━━ Selected passage ━━

Things are looking up for Indy 500
These days when George moves through the Speedway, fans point reverently. Even the market forces align in George's favor: Scalpers are back to getting twice face value for choice Indianapolis 500 tickets.
Says his friend Jim Irsay, who was in his 30s when he took over his family's Indianapolis Colts, the same age George was when he took over his family's racetrack: "Tony's drifting into middle age with grace, which is good, because a lot of people get torn up out there."
George, who is famously guarded (he declined to be interviewed for this story), did get torn up out there. He has survived a tremendous pounding. Shortly after he formed the breakaway Indy Racing League in 1994, fans booed him — booed the man at his own track. Many saw him as the man who wrecked Memorial Day weekend.
The legendary racer Mario Andretti, whose pit cred is unrivaled, joined them at the barricades, raging against George's decision to form the IRL.
"Do I agree with it?" Andretti said in 1996. "Never. I can't support anything they're doing." Today, with open-wheel racers once again unified, Andretti describes himself as "Tony George's biggest fan."
Through the worst of it, George seemed to never come unglued, his facial expression rarely anything but serene. Or blank — it depended on your take. George inherited the Speedway, after all; he didn't work his way to the top. His public speaking style, though improved, is wooden, monotonous. Those who know him well say he's bright, just not spontaneous. "He's very different from his public perception," says Kent Baker, an Indianapolis businessman who has fielded race teams in the past. "Tony always engages his brain before his mouth," Baker says, "something few of us can say."
Says Paul Gentilozzi, one of the principals of the drain-circling Champ Car World Series, the IRL's rival series that bent to George's will earlier this year: "He doesn't shoot from the hip. He doesn't amplify a lot. So people jump to assumptions he doesn't understand the subject."

━━━

→ The task
Using the article on Tony George and the Indy 500, answer the following:
(a) In what year did George form the Indy Racing League?
(b) How does Mario Andretti describe himself today?
(c) Which rival series of the IRL counts Paul Gentilozzi among its principals?

━━ Recorded data ━━

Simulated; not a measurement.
{"formula": "Sr2Np2O7", "space_group": "P2_1/m", "property": "band gap", "method": {"name": "HSE06, without phonons or spin–orbit coupling", "program": "dft", "known_error": "We have no test on such magnets, and in our tests on four magnetic dioxides of actinides HSE06 missed the measured gap by 0.3 eV on average."}, "notes": ["Whether the gap is direct is judged in the zone of the magnetic cell, which is twice as large as the crystal's primitive cell and folds its bands.", "Spin–orbit coupling, which is left out, splits a partly filled f shell, and may change this gap markedly.", "The remaining notes are on the crystal's structure and ground state.", "A partly filled 5f shell has several states in r²SCAN, and a calculation can end in one that is up to 0.1 eV per atom above the lowest, with another gap and another ranking of the magnetic orders.", "The ground state's moments on neptunium are the spins alone, without the orbital moments that spin–orbit coupling brings. The real moments on neptunium, and their order, may be quite different, or they may vanish.", "r²SCAN puts the filled 5f levels of neptunium too high and the empty ones too low, so the real gap may be much wider than r²SCAN's, as it was by 1.5 to 2 eV in our tests of three dioxides.", "r²SCAN can choose the wrong magnetic order, or give one to a crystal that really has none."], "caution": "The crystal's structure or ground state is in some doubt; see the notes after the results.", "structure": {"cell": {"a": 6.566, "b": 8.005, "c": 6.935, "beta": 110.72}, "sites": [["Sr", "2a", 0, 0, 0], ["Sr", "2e", 0.0151, 0.25, 0.4837], ["Np", "2d", 0.5, 0, 0.5], ["Np", "2e", 0.4881, 0.25, 0.9652], ["O", "2e", 0.172, 0.25, 0.8668], ["O", "2e", 0.4348, 0.25, 0.6061], ["O", "2e", 0.8112, 0.25, 0.0879], ["O", "4f", 0.1762, 0.522, 0.3974], ["O", "4f", 0.4572, 0.0459, 0.1725]], "relaxed_in": "r²SCAN", "starting_structure": "a guess, made by putting other elements into another crystal's structure, and relaxing or resizing it with learned potentials"}, "values": {"band_gap_eV": 2.97, "gap_type": "direct", "least_direct_gap_eV": 2.97, "band_gap_with_spin_orbit_eV": null}, "ground_state": {"method": "r²SCAN", "program": "dft", "energy_above_hull_meV_per_atom": 0, "band_gap_eV": 0.93, "band_gap_with_spin_orbit_eV": 0.76, "magnetic_order": "antiferromagnetic"}, "notes_on_the_results": {"notes": ["HSE06 with spin–orbit coupling isn't set up here for magnets. The change that the coupling makes in r²SCAN would leave a gap of 2.80 eV, but what it does to this partly filled shell there needn't hold in HSE06.", "The remaining notes are on the crystal's structure and ground state.", "The ground state's band edges weren't searched for again with spin–orbit coupling, so its gap with that may be too wide."]}, "run_times": {"this_property": ["HSE06 single point with band energies, 2 runs (44 atoms, 18 k-points, bands at 6 k-points, spin-polarised): 24 to 35 min each on 32 vCPUs.", "PBEsol+U single point, 2 runs (44 atoms, 4 k-points, spin-polarised): 69 s to 4.0 min each on 4 vCPUs.", "PBEsol+U search for the lowest filling of the orbitals (44 atoms, 4 k-points, spin-polarised, light settings): 15 min on 4 vCPUs (AMD EPYC).", "Together these used 33 vCPU-hours."]}}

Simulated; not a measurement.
{"formula": "CaLaCo", "space_group": "P-3m1", "property": "a calculation that gave no result", "of": {"calculation": "the vibrations' shifts with pressure"}, "method": {"name": "the vibrations' shifts with pressure, for the crystal as relaxed in r²SCAN", "program": "dft"}, "notes": ["The remaining notes are on the crystal's structure and ground state.", "r²SCAN puts the magnetic metals Cr, Fe and Co too low in energy beside many of their compounds, so one that has been made can seem unstable, most of all where that element is among its competing phases.", "r²SCAN can give a metal moments that are too large, or that the real one lacks, and can choose the wrong order."], "caution": "The crystal's structure or ground state is in some doubt; see the notes after the results.", "structure": {"cell": {"a": 4.006, "c": 13.945}, "sites": [["Ca", "2d", "1/3", "2/3", 0.1155], ["La", "2c", 0, 0, 0.3571], ["Co", "2d", "1/3", "2/3", 0.4972]], "relaxed_in": "r²SCAN", "starting_structure": "a guess, made by putting other elements into another crystal's structure, and relaxing or resizing it with learned potentials"}, "ground_state": {"method": "r²SCAN", "program": "dft", "energy_above_hull_meV_per_atom": 20, "magnetic_order": "antiferromagnetic"}, "notes_on_the_results": {"notes": ["The force constants of the relaxed, squeezed and stretched cells couldn't all be had. The electrons, or their response, did not reach self-consistency.", "The remaining notes are on the crystal's structure and ground state.", "In its magnetic order, a distortion shifts atoms by up to 0.04 Å, which is averaged out in the structure that is given."]}, "run_times": {"this_calculation": ["r²SCAN relaxation in a fixed cell, 7 runs (24 atoms, 144 k-points, spin-polarised): from 3.2 min (2 steps) to 9.3 min (4 steps) on 16 vCPUs (Intel Xeon), summing to 42 min.", "r²SCAN finite-difference Γ-point phonons with their ground state, with its SCF unconverged, 3 runs (24 atoms, 144 k-points, spin-polarised): 2.5 to 6.2 min each on 16 vCPUs, summing to 11 min.", "Together these used 14 vCPU-hours."]}}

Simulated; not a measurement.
{"formula": "Y6PdBr10", "space_group": "P-1", "property": "Bader charges", "method": {"name": "r²SCAN+rVV10, with Bader's analysis of the density", "program": "our DFT code", "known_error": "In our tests on over 100 crystals, our DFT code's and VASP's mean charges of an element differed by 0.01 e in the median, and by about 0.3 e at most, in perchlorates, where our DFT code's match a calculation with all the electrons."}, "notes": ["Sites are numbered by element in the order of the structure's list, and are given only where an element's atoms differ by 0.05 e or more.", "A Bader charge is not an oxidation state: in a salt it's usually smaller, and in an alloy it also counts how the atoms share the space.", "Our own script averages the atoms' charges, and gives any maximum of the density on a bond between two like atoms of a non-metal or metalloid to those atoms."], "caution": "The crystal's structure or ground state is in some doubt; see the notes after the results.", "values": {"mean_charges_e": {"Y": 1.81, "Pd": -3.11, "Br": -0.77}, "charges_of_unlike_sites_e": {"Br1": -0.78, "Br2": -0.77, "Br3": -0.78, "Br4": -0.73, "Br5": -0.81}, "mean_basin_volumes_Å3": {"Y": 16.3, "Pd": 37.6, "Br": 38.4}}, "structure": {"cell": {"a": 7.213, "b": 9.058, "c": 9.062, "alpha": 108.76, "beta": 97.17, "gamma": 106.13}, "sites": [["Y", "2i", 0.0227, 0.6912, 0.9009], ["Y", "2i", 0.1254, 0.0423, 0.7455], ["Y", "2i", 0.3742, 0.1437, 0.1847], ["Pd", "1a", 0, 0, 0], ["Br", "2i", 0.0898, 0.371, 0.8206], ["Br", "2i", 0.2016, 0.7288, 0.637], ["Br", "2i", 0.2673, 0.084, 0.4645], ["Br", "2i", 0.373, 0.4702, 0.2781], ["Br", "2i", 0.4479, 0.8182, 0.0881]], "relaxed_in": "r²SCAN+rVV10", "starting_structure": "a calculated one from the Materials Project"}, "ground_state": {"method": "r²SCAN+rVV10", "program": "our DFT code", "energy_above_hull_meV_per_atom": 14, "magnetic_order": "none"}, "notes_on_the_results": {"notes": ["The remaining notes are on the crystal's structure and ground state.", "In r²SCAN+rVV10, a gap as narrow as this crystal's is often half the real one, or less."]}, "run_times": {"this_property": ["Our DFT code, r²SCAN+rVV10 single point with Bader charges (17 atoms, 80 k-points): 26 s on 16 vCPUs (AMD EPYC)."]}}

━━━

→ Exercise response
(a) 1994
(b) As "Tony George's biggest fan"
(c) The Champ Car World Series